PR / Communications Agency businesses typically sell for 1.5–3.0× SDE in 2026. This guide covers verified pr / communications agency valuation multiples, key value drivers, typical deal structures, and market trends for brokers and buyers.
Last verified: 2026 | Sources: IBBA Market Pulse, BVR, BIZCOMPS transaction database
| Metric | 2026 Range |
| SDE multiple | 1.5–3.0× SDE |
| EBITDA multiple | 4–6× EBITDA |
| Revenue multiple | 0.5–1.0× annual revenue |
| Average deal size | $200K–$3M |
| Time to sell | 6–12 months |
| SBA eligible | Yes — SBA 7(a) eligible for agencies with recurring retainer base |
Seller note most common for under-$2M transactions; SBA 7(a) for larger retainer-based agencies; earnouts tied to client retention 12–18 months; buyer typically marketing professional or PE-backed marketing roll-up.
↔ Stable — PR and communications agency M&A active at lower end of market.

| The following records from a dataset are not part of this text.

Relaxed structures: ZrTi3Pt4Si4

In ZrTi3Pt4Si4, one Ti atom in 6 (site 1 of 3) was replaced by Mg, V or Ta. All runs used one cell of 24 atoms, in which the atoms and the lattice relaxed.

Mg substituting for Ti (site 1 of 3) in ZrTi3Pt4Si4 (Pm), 1 in 6, relaxed in r2SCAN:
24
Lattice="6.4135 3.8615 0.0128 -6.4135 3.8615 -0.0128 0.0148 3.8615 7.4188" pbc="T T T"
Pt -0.954 1.899 0.498
Pt -0.954 5.824 0.498
Si 1.485 1.905 0.881
Si 1.485 5.818 0.881
Zr -3.033 3.861 1.295
Zr 3.37 3.861 1.287
Mg 0.19 3.861 2.404
Ti 0.163 7.723 2.469
Si -1.654 5.849 2.844
Si 4.76 5.736 2.856
Pt -4.216 5.795 3.231
Pt 2.198 5.79 3.243
Pt -2.14 3.861 4.124
Pt -2.291 7.723 4.223
Si 1.712 7.723 4.636
Si 1.705 3.861 4.676
Ti -0.149 5.856 5.025
Ti -0.149 9.59 5.025
Ti -3.352 5.776 6.095
Ti 3.062 5.809 6.108
Si 4.92 7.723 6.431
Si -1.494 7.723 6.47
Pt -5.465 7.723 6.902
Pt 0.979 7.723 6.924

Mg substituting for Ti (site 1 of 3) in ZrTi3Pt4Si4 (Pm), 1 in 6, relaxed in PBEsol:
24
Lattice="6.3642 3.8447 0.0101 -6.3642 3.8447 -0.0101 0.0117 3.8447 7.3969" pbc="T T T"
Pt -0.949 1.889 0.483
Pt -0.949 5.8 0.483
Si 1.482 1.897 0.884
Si 1.482 5.792 0.884
Zr -3.005 3.845 1.297
Zr 3.349 3.845 1.286
Mg 0.192 3.845 2.396
Ti 0.168 7.689 2.453
Si 4.731 5.709 2.839
Si -1.633 5.825 2.829
Pt -4.175 5.769 3.231
Pt 2.189 5.765 3.241
Pt -2.137 3.845 4.107
Pt -2.273 7.689 4.206
Si 1.688 7.689 4.625
Si 1.679 3.845 4.665
Ti -0.153 5.826 5.013
Ti -0.153 9.553 5.013
Ti -3.339 5.752 6.076
Ti 3.026 5.782 6.086
Si 4.871 7.689 6.407
Si -1.493 7.689 6.45
Pt -5.424 7.689 6.896
Pt 0.967 7.689 6.91

V substituting for Ti (site 1 of 3) in ZrTi3Pt4Si4 (Pm), 1 in 6, spin-polarized, relaxed in r2SCAN:
24
Lattice="6.4106 3.8321 0.0095 -6.4106 3.8321 -0.0095 0.011 3.8321 7.3856" pbc="T T T"
Pt -0.944 1.914 0.484
Pt -0.944 5.75 0.484
Si 1.471 1.913 0.915
Si 1.471 5.751 0.915
Zr -3.029 3.832 1.284
Zr 3.358 3.832 1.306
V 0.207 3.832 2.418
Ti 0.183 7.664 2.431
Si -1.59 5.746 2.821
Si 4.821 5.75 2.83
Pt -4.169 5.737 3.23
Pt 2.242 5.759 3.24
Pt -2.237 3.832 4.161
Pt -2.274 7.664 4.168
Si 1.646 3.832 4.577
Si 1.665 7.664 4.622
Ti -0.146 5.761 4.986
Ti -0.146 9.568 4.986
Ti 3.038 5.746 6.084
Ti -3.373 5.75 6.075
Si -1.509 7.664 6.414
Si 4.902 7.664 6.438
Pt -5.458 7.664 6.86
Pt 0.947 7.664 6.898

V substituting for Ti (site 1 of 3) in ZrTi3Pt4Si4 (Pm), 1 in 6, spin-polarized, relaxed in PBEsol:
24
Lattice="6.3607 3.8038 0.0105 -6.3607 3.8038 -0.0105 0.0122 3.8038 7.3645" pbc="T T T"
Pt -0.938 1.905 0.462
Pt -0.938 5.703 0.462
Si 1.461 1.906 0.932
Si 1.461 5.701 0.932
Zr -3.002 3.804 1.285
Zr 3.341 3.804 1.313
V 0.191 3.804 2.421
Ti 0.195 7.608 2.41
Si -1.558 5.688 2.799
Si 4.803 5.724 2.809
Pt -4.122 5.696 3.231
Pt 2.239 5.715 3.242
Pt -2.238 7.608 4.14
Pt -2.229 3.804 4.158
Si 1.62 3.804 4.556
Si 1.64 7.608 4.611
Ti -0.152 5.708 4.97
Ti -0.152 9.507 4.97
Ti -3.357 5.711 6.059
Ti 3.004 5.7 6.07
Si -1.508 7.608 6.389
Si 4.854 7.608 6.426
Pt -5.409 7.608 6.844
Pt 0.94 7.608 6.883

Ta substituting for Ti (site 1 of 3) in ZrTi3Pt4Si4 (Pm), 1 in 6, relaxed in r2SCAN:
24
Lattice="6.439 3.8224 0.0093 -6.439 3.8224 -0.0093 0.0108 3.8224 7.4078" pbc="T T T"
Pt -0.946 1.914 0.467
Pt -0.946 5.731 0.467
Si 1.49 1.909 0.914
Si 1.49 5.736 0.914
Zr -3.044 3.822 1.294
Zr 3.383 3.822 1.3
Ta 0.179 3.822 2.446
Ti 0.194 7.645 2.426
Si -1.614 5.735 2.82
Si 4.825 5.732 2.829
Pt -4.163 5.727 3.246
Pt 2.276 5.74 3.255
Pt -2.281 3.822 4.203
Pt -2.253 7.645 4.177
Si 1.678 3.822 4.631
Si 1.653 7.645 4.628
Ti -0.149 5.72 4.99
Ti -0.149 9.569 4.99
Ti -3.388 5.729 6.1
Ti 3.051 5.738 6.109
Si -1.529 7.645 6.434
Si 4.917 7.645 6.46
Pt -5.485 7.645 6.891
Pt 0.939 7.645 6.902

Ta substituting for Ti (site 1 of 3) in ZrTi3Pt4Si4 (Pm), 1 in 6, relaxed in PBEsol:
24
Lattice="6.3916 3.8074 0.0086 -6.3916 3.8074 -0.0086 0.01 3.8074 7.3836" pbc="T T T"
Pt -0.939 1.907 0.456
Pt -0.939 5.708 0.456
Si 1.489 1.9 0.915
Si 1.489 5.715 0.915
Zr -3.017 3.807 1.294
Zr 3.364 3.807 1.299
Ta 0.184 3.807 2.431
Ti 0.196 7.615 2.411
Si -1.599 5.715 2.807
Si 4.792 5.707 2.816
Pt -4.133 5.706 3.242
Pt 2.258 5.717 3.251
Pt -2.262 3.807 4.178
Pt -2.238 7.615 4.158
Si 1.661 3.807 4.623
Si 1.634 7.615 4.614
Ti -0.156 5.7 4.98
Ti -0.156 9.53 4.98
Ti -3.369 5.706 6.077
Ti 3.023 5.716 6.085
Si -1.524 7.615 6.413
Si 4.874 7.615 6.435
Pt -5.447 7.615 6.88
Pt 0.935 7.615 6.889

Digital capabilities premium increasing. Integrated agencies (PR + digital + social) achieving higher multiples than traditional media relations only. PE roll-ups (MDC Partners, IPG, Stagwell) active above $5M revenue.
PR and communications agencies typically sell for 4–6× EBITDA or 0.5–1.0× annual revenue. Agencies with strong retainer bases (above 60% of revenue from monthly retainers) and diversified client rosters achieve multiples at the top of the range. Project-based or event-driven agencies sell at lower multiples due to revenue unpredictability.

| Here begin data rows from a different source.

Relaxed structures: C2/m Ni3Sn4(001) on Pbca PdSe2(001)

3 cells of Ni3Sn4(001) on 2 of PdSe2(001), with [130] along [110]; the film is strained by −2.8% and −4.7% in the plane and +4.2% along its normal. The learned potential PET-MAD placed the film on the substrate, for up to three pairs of terminations. DFT then relaxed up to 6 Å on each side of the interface, with the rest of the substrate held and the rest of the film rigid, and the same atoms of each slab alone.

The interface (27 Ni, 24 Pd, 48 Se and 36 Sn atoms), relaxed in r2SCAN+rVV10:
135
Lattice="5.7768 5.9009 0 -5.7768 5.9009 0 0 0 50.4" pbc="T T F"
Se -0.633 5.23 6.878
Se -2.249 8.18 6.877
Se 3.528 8.18 6.877
Se -0.633 11.131 6.878
Pd -0.022 2.988 7.667
Pd -2.861 5.936 7.663
Pd 2.916 5.936 7.663
Pd -0.022 8.889 7.667
Se 0.643 0.716 8.321
Se -3.524 3.667 8.322
Se 2.252 3.667 8.322
Se 0.643 6.617 8.321
Se -0.642 3.641 10.689
Se -2.246 6.592 10.688
Se 3.531 6.592 10.688
Se -0.642 9.542 10.689
Pd 0 0 11.393
Pd -2.888 2.95 11.393
Pd 2.888 2.95 11.393
Pd 0 5.901 11.393
Se 0.646 2.25 12.115
Se -3.534 5.2 12.115
Se 2.242 5.2 12.115
Se 0.646 8.151 12.115
Se -0.646 5.2 14.544
Se -2.242 8.151 14.544
Se 3.534 8.151 14.544
Se -0.646 11.101 14.544
Pd 0 2.95 15.266
Pd -2.888 5.901 15.266
Pd 2.888 5.901 15.266
Pd 0 8.851 15.266
Se 0.646 0.701 15.987
Se -3.534 3.651 15.987
Se 2.242 3.651 15.987
Se 0.646 6.601 15.987
Se -0.646 3.651 18.416
Se -2.242 6.601 18.416
Se 3.534 6.601 18.416
Se -0.646 9.552 18.416
Pd 0 0 19.138
Pd -2.888 2.95 19.138
Pd 2.888 2.95 19.138
Pd 0 5.901 19.138
Se 0.646 2.25 19.86
Se -3.534 5.2 19.86
Se 2.242 5.2 19.86
Se 0.646 8.151 19.86
Se -0.646 5.2 22.289
Se -2.242 8.151 22.289
Se 3.534 8.151 22.289
Se -0.646 11.101 22.289
Pd 0 2.95 23.011
Pd -2.888 5.901 23.011
Pd 2.888 5.901 23.011
Pd 0 8.851 23.011
Se 0.659 0.692 23.729
Se 2.244 3.641 23.732
Se -3.551 3.651 23.723
Se 0.634 6.598 23.743
Se 3.687 6.603 25.666
Se -0.637 3.589 25.908
Se -2.321 6.63 26.157
Se -0.883 9.475 26.295
Pd 2.848 8.776 26.41
Pd -0.091 5.808 26.774
Pd 5.573 5.769 27.063
Pd 2.737 2.826 27.175
Se -3.573 5.033 27.396
Se 0.8 7.995 27.5
Se 0.334 2.175 27.709
Se 2.064 5.119 27.654
Ni 1.165 8.479 29.75
Sn -0.653 10.339 29.696
Ni -0.576 2.601 29.807
Sn -2.584 4.173 29.844
Ni -2.526 8.618 29.916
Sn 1.265 4.327 29.999
Sn 3.203 6.966 30.326
Sn -0.749 6.944 30.414
Sn -4.382 6.973 30.517
Ni -4.51 4.669 31.402
Ni -0.699 4.71 31.471
Ni 3.231 4.763 31.496
Sn -0.671 2.382 32.407
Sn 1.26 8.267 32.363
Sn -2.541 8.364 32.486
Sn -2.608 5.091 33.073
Sn 1.266 5.098 33.085
Sn -0.617 11.001 33.057
Ni -4.491 6.821 33.214
Ni -0.659 6.775 33.209
Ni 3.191 6.793 33.21
Ni -0.652 1.214 34.892
Ni -2.578 7.115 34.892
Ni 1.273 7.115 34.892
Sn -2.577 2.943 35.002
Sn 1.274 2.943 35.002
Sn -0.652 8.844 35.002
Sn -4.503 5.63 35.682
Sn -0.652 5.63 35.682
Sn 3.199 5.63 35.682
Ni -0.652 3.372 36.649
Ni 3.199 3.372 36.649
Ni 1.274 9.273 36.649
Sn -0.652 1.118 37.616
Sn -2.578 7.019 37.616
Sn 1.273 7.019 37.616
Sn -2.577 3.807 38.293
Sn 1.274 3.807 38.293
Sn -0.652 9.708 38.293
Ni -4.504 5.535 38.405
Ni -0.653 5.535 38.405
Ni 3.199 5.535 38.405
Ni -2.578 5.845 40.102
Ni 1.273 5.845 40.102
Ni 5.124 5.845 40.102
Sn 1.272 1.641 40.243
Sn -0.653 7.542 40.243
Sn 3.198 7.542 40.243
Sn -0.653 4.327 40.839
Sn 3.198 4.327 40.839
Sn 1.272 10.228 40.839
Ni -0.655 2.018 41.834
Ni -2.58 7.919 41.834
Ni 1.271 7.919 41.834
Sn -2.581 5.699 42.962
Sn 1.27 5.699 42.962
Sn 5.122 5.699 42.962
Ni -0.656 4.1 43.331
Ni 3.195 4.1 43.331
Ni 1.27 10.001 43.331
Sn 1.271 2.455 43.511
Sn -0.655 8.355 43.511
Sn 3.197 8.355 43.511

The strained slab of C2/m Ni3Sn4(001) alone (27 Ni and 36 Sn atoms), relaxed in r2SCAN+rVV10:
63
Lattice="5.7768 5.9009 0 -5.7768 5.9009 0 0 0 26.88" pbc="T T F"
Sn -2.525 4.342 6.624
Sn 1.326 4.339 6.624
Sn -0.599 10.243 6.624
Ni -0.601 2.701 6.768
Ni -2.524 8.602 6.768
Ni 1.326 8.603 6.768
Sn -4.45 7.024 7.194
Sn -0.599 7.023 7.195
Sn 3.25 7.023 7.195
Ni -4.451 4.775 8.263
Ni -0.599 4.774 8.263
Ni 3.251 4.774 8.262
Sn -0.599 2.47 9.264
Sn -2.525 8.371 9.264
Sn 1.326 8.371 9.264
Sn -2.525 5.143 9.851
Sn 1.326 5.143 9.851
Sn -0.6 11.044 9.851
Ni -4.451 6.837 9.994
Ni -0.6 6.837 9.994
Ni 3.252 6.837 9.994
Ni -0.6 1.263 11.681
Ni -2.525 7.164 11.681
Ni 1.326 7.164 11.681
Sn -2.525 2.993 11.791
Sn 1.326 2.993 11.791
Sn -0.599 8.894 11.791
Sn -4.451 5.679 12.471
Sn -0.6 5.679 12.471
Sn 3.252 5.679 12.471
Ni -0.6 3.422 13.438
Ni 3.252 3.422 13.438
Ni 1.326 9.323 13.438
Sn -0.6 1.168 14.405
Sn -2.526 7.069 14.405
Sn 1.326 7.069 14.405
Sn -2.525 3.857 15.082
Sn 1.326 3.857 15.082
Sn -0.599 9.758 15.082
Ni -4.452 5.584 15.194
Ni -0.6 5.584 15.194
Ni 3.251 5.584 15.194
Ni -2.526 5.894 16.891
Ni 1.325 5.895 16.891
Ni 5.176 5.894 16.891
Sn 1.325 1.69 17.033
Sn -0.601 7.591 17.033
Sn 3.25 7.591 17.033
Sn -0.601 4.377 17.628
Sn 3.25 4.377 17.628
Sn 1.325 10.278 17.628
Ni -0.602 2.068 18.623
Ni -2.528 7.969 18.623
Ni 1.323 7.969 18.623
Sn -2.529 5.749 19.751
Sn 1.323 5.749 19.751
Sn 5.174 5.749 19.751
Ni -0.604 4.15 20.121
Ni 3.248 4.15 20.121
Ni 1.322 10.051 20.121
Sn 1.323 2.504 20.301
Sn -0.602 8.405 20.301
Sn 3.249 8.405 20.301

Retainer revenue (fixed monthly fees for ongoing PR services) is the most valuable revenue type in PR agency acquisitions because it is predictable and recurring. Project revenue (one-time campaigns, crisis communications, event support) is valuable but unpredictable. Buyers pay premium multiples for agencies where 60%+ of revenue comes from long-term retainer clients.
PR agency client relationships are highly personal — clients often hire the agency because of the founder's media relationships and reputation. A transition plan (typically 6–12 months) where the founder introduces clients to the buying team is essential. Buyers typically structure earnouts tied to client retention rates over the first 12–18 months post-close.

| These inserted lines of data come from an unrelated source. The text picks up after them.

Relaxed structures: NaVO2F2

In NaVO2F2, one V atom in 4 was replaced by Ti or Ta. All runs used one cell of 24 atoms, in which the atoms and the lattice relaxed.

NaVO2F2 (P21), relaxed in HSE06:
{"group": "P2_1", "cell": {"a": 6.466, "b": 3.51, "c": 7.251, "beta": 109.04}, "sites": [["F", "2a", 0.123, 0.9785, 0.8817], ["F", "2a", 0.365, 0.4783, 0.2429], ["Na", "2a", 0.1354, 0.9803, 0.2143], ["O", "2a", 0.2205, 0.0307, 0.5608], ["O", "2a", 0.4029, 0.491, 0.8561], ["V", "2a", 0.3602, 0.0246, 0.7819]]}

NaVO2F2 (P21), relaxed in r2SCAN+D3(BJ)-ATM:
{"group": "P2_1", "cell": {"a": 6.348, "b": 3.524, "c": 7.114, "beta": 109.63}, "sites": [["F", "2a", 0.1228, 0.9813, 0.8881], ["F", "2a", 0.3592, 0.4811, 0.245], ["Na", "2a", 0.1289, 0.9823, 0.214], ["O", "2a", 0.2131, 0.0241, 0.5566], ["O", "2a", 0.4063, 0.4942, 0.8597], ["V", "2a", 0.363, 0.0204, 0.7846]]}

Ti substituting for V in NaVO2F2 (P21), 1 in 4, spin-polarized, relaxed in HSE06:
24
Lattice="0.0051 7.0904 0.0473 6.4756 -3.5408 0.033 -4.0035 -0.0465 -6.9169" pbc="T T T"
F 1.354 -0.113 -6.057
F 1.363 3.462 -6.012
O -0.542 5.234 -5.992
O -0.455 1.726 -5.742
Na 2.829 -1.861 -5.411
V -0.41 0.047 -5.399
Na 2.797 1.681 -5.381
V -0.406 3.589 -5.358
F -2.243 -0.105 -5.288
F -2.238 3.439 -5.229
O -0.071 -0.075 -3.883
O -0.059 3.719 -3.848
O 2.484 1.707 -3.063
O 2.514 -1.779 -3.04
F 4.725 1.771 -1.687
F 4.803 -1.776 -1.541
Na -0.318 -0.039 -1.483
V 2.867 1.737 -1.543
Na -0.315 3.56 -1.442
Ti 2.951 -1.804 -1.221
O 2.985 0.075 -0.956
O 2.958 3.452 -1.006
F 1.08 1.756 -0.841
F 1.07 5.309 -0.665

Ti substituting for V in NaVO2F2 (P21), 1 in 4, spin-polarized, relaxed in PBEsol:
24
Lattice="0.0042 7.1937 0.0388 6.4035 -3.5929 0.0085 -3.9288 -0.0392 -6.8272" pbc="T T T"
F 1.364 -0.11 -6.023
F 1.369 3.492 -5.993
O -0.503 5.326 -5.879
O -0.461 1.753 -5.786
V -0.396 0.068 -5.373
Na 2.774 -1.893 -5.325
F -2.224 -0.108 -5.255
Na 2.765 1.699 -5.326
V -0.391 3.653 -5.339
F -2.219 3.478 -5.212
O -0.045 0.019 -3.829
O -0.033 3.713 -3.799
O 2.501 -1.788 -2.992
O 2.456 1.784 -3.039
F 4.708 1.786 -1.656
F 4.796 -1.819 -1.489
Na -0.263 -0.046 -1.467
V 2.856 1.789 -1.501
Na -0.266 3.596 -1.44
Ti 2.922 -1.805 -1.259
O 2.953 0.063 -0.99
O 2.938 3.511 -1.004
F 1.086 1.774 -0.78
F 1.056 5.371 -0.64

Ti substituting for V in NaVO2F2 (P21), 1 in 4, spin-polarized, relaxed in r2SCAN:
24
Lattice="0.004 7.1432 0.0439 6.3851 -3.5678 0.0007 -3.912 -0.0439 -6.7885" pbc="T T T"
F 1.383 -0.104 -5.993
F 1.39 3.482 -5.959
O -0.497 5.281 -5.871
O -0.439 1.743 -5.702
Na 2.792 -1.875 -5.362
V -0.383 0.047 -5.323
Na 2.759 1.693 -5.314
V -0.376 3.606 -5.28
F -2.217 -0.107 -5.194
F -2.211 3.47 -5.139
O -0.024 -0.047 -3.789
O -0.005 3.699 -3.752
O 2.463 -1.78 -3.04
O 2.431 1.743 -3.043
F 4.696 1.778 -1.671
F 4.776 -1.795 -1.544
V 2.84 1.766 -1.512
Na -0.28 -0.041 -1.447
Na -0.275 3.58 -1.412
Ti 2.917 -1.798 -1.236
O 2.951 0.065 -0.955
O 2.924 3.488 -1.001
F 1.063 1.764 -0.783
F 1.041 5.342 -0.65

Ti substituting for V in NaVO2F2 (P21), 1 in 4, spin-polarized, relaxed in r2SCAN+D3(BJ)-ATM:
24
Lattice="0.0045 7.1322 0.0476 6.3504 -3.5618 -0.007 -3.8848 -0.048 -6.7419" pbc="T T T"
F 1.39 -0.102 -5.963
F 1.397 3.475 -5.926
O -0.484 5.266 -5.829
O -0.43 1.746 -5.662
Na 2.781 -1.87 -5.335
V -0.376 0.044 -5.295
Na 2.748 1.688 -5.282
V -0.36 3.596 -5.228
F -2.207 -0.109 -5.148
F -2.193 3.466 -5.075
O -0.012 -0.056 -3.763
O 0.028 3.692 -3.705
O 2.431 -1.762 -3.04
O 2.401 1.693 -3.032
F 4.674 1.781 -1.682
F 4.753 -1.784 -1.563
V 2.823 1.744 -1.506
Na -0.279 -0.037 -1.441
Na -0.27 3.58 -1.395
Ti 2.899 -1.807 -1.241
O 2.897 3.486 -1.021
O 2.945 0.067 -0.922
F 1.051 1.763 -0.768
F 1.029 5.343 -0.644

Ta substituting for V in NaVO2F2 (P21), 1 in 4, relaxed in HSE06:
24
Lattice="-0.0033 7.1625 -0.04 6.5208 -3.5846 0.101 -4.0539 0.0395 -6.9164" pbc="T T T"
F 1.326 3.66 -6.071
F 1.335 0.084 -6.035
O -0.545 5.431 -6.034
O -0.501 1.828 -5.73
V -0.447 -0.093 -5.4
V -0.446 3.498 -5.409
Na 2.817 -1.721 -5.315
F -2.283 0.061 -5.287
Na 2.757 1.865 -5.33
F -2.282 3.695 -5.32
O -0.118 -0.201 -3.879
O -0.113 3.625 -3.886
O 2.515 -1.81 -3.068
O 2.54 1.78 -2.994
F 4.877 -1.795 -1.616
F 4.761 1.788 -1.627
Na -0.328 -0.02 -1.477
V 2.907 1.784 -1.475
Na -0.33 3.606 -1.5
Ta 2.932 -1.799 -1.383
O 3.025 0.095 -0.893
O 3.026 3.48 -0.897
F 1.107 1.792 -0.827
F 1.034 5.377 -0.769

Ta substituting for V in NaVO2F2 (P21), 1 in 4, relaxed in PBEsol:
24
Lattice="-0.0026 7.2176 -0.0316 6.4566 -3.6115 0.0987 -4.0169 0.0317 -6.8716" pbc="T T T"
F 1.315 3.678 -6.063
F 1.323 0.081 -6.032
O -0.543 5.454 -5.98
O -0.523 1.826 -5.755
V -0.46 -0.09 -5.396
V -0.46 3.517 -5.406
Na 2.747 -1.741 -5.284
F -2.296 0.053 -5.268
Na 2.688 1.873 -5.27
F -2.293 3.717 -5.293
O -0.107 3.624 -3.86
O -0.114 -0.161 -3.85
O 2.467 -1.828 -3.054
O 2.519 1.788 -2.948
F 4.854 -1.807 -1.61
F 4.748 1.802 -1.57
Na -0.281 -0.015 -1.491
Na -0.284 3.63 -1.508
Ta 2.913 -1.817 -1.362
V 2.9 1.793 -1.407
O 3.005 0.077 -0.861
O 3.005 3.52 -0.865
F 1.101 1.805 -0.761
F 1.023 5.419 -0.728

Ta substituting for V in NaVO2F2 (P21), 1 in 4, relaxed in r2SCAN:
24
Lattice="-0.0026 7.1945 -0.0361 6.4286 -3.6001 0.0883 -3.9866 0.0361 -6.8206" pbc="T T T"
F 1.345 0.078 -5.986
F 1.336 3.669 -6.019
O -0.525 5.443 -5.936
O -0.501 1.828 -5.698
Na 2.759 -1.732 -5.286
V -0.44 -0.084 -5.332
Na 2.694 1.87 -5.27
V -0.44 3.518 -5.346
F -2.279 0.053 -5.213
F -2.276 3.707 -5.24
O -0.093 -0.16 -3.793
O -0.087 3.625 -3.806
O 2.45 -1.823 -3.068
O 2.494 1.784 -2.969
F 4.839 -1.803 -1.622
F 4.733 1.796 -1.596
Na -0.289 -0.014 -1.451
Na -0.293 3.616 -1.469
Ta 2.896 -1.811 -1.383
V 2.882 1.789 -1.436
O 2.989 0.08 -0.875
O 2.99 3.506 -0.879
F 1.082 1.8 -0.772
F 1.009 5.4 -0.737

Ta substituting for V in NaVO2F2 (P21), 1 in 4, relaxed in r2SCAN+D3(BJ)-ATM:
24
Lattice="-0.0024 7.1821 -0.0389 6.3915 -3.5938 0.0835 -3.9576 0.0388 -6.7765" pbc="T T T"
F 1.352 0.081 -5.957
F 1.343 3.665 -5.989
O -0.513 5.436 -5.899
O -0.489 1.827 -5.662
Na 2.746 -1.725 -5.266
V -0.429 -0.077 -5.295
V -0.428 3.519 -5.308
F -2.266 0.055 -5.166
Na 2.679 1.871 -5.244
F -2.262 3.704 -5.192
O -0.073 -0.153 -3.758
O -0.067 3.623 -3.771
O 2.419 -1.82 -3.064
O 2.462 1.778 -2.965
F 4.817 -1.802 -1.636
F 4.71 1.791 -1.611
Na -0.287 3.608 -1.456
Ta 2.878 -1.809 -1.384
Na -0.283 -0.015 -1.441
V 2.863 1.784 -1.436
O 2.972 0.078 -0.872
O 2.972 3.5 -0.879
F 1.068 1.795 -0.762
F 0.996 5.391 -0.73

Digital capabilities (social media management, content marketing, influencer relations, SEO-integrated PR) are increasingly required by buyers and premium-priced. Traditional-media-only PR agencies are facing structural pressure as clients demand integrated digital-traditional programs. Agencies with strong digital capabilities command 10–20% higher multiples than traditional-only practices.
Yes — SBA 7(a) is available for PR agency acquisitions with demonstrable recurring revenue. Agencies with 60%+ retainer revenue and multiple active clients are more financeable than project-based shops. SBA lenders require 3 years of financial history and typically finance up to 90% of the acquisition price for qualifying agencies.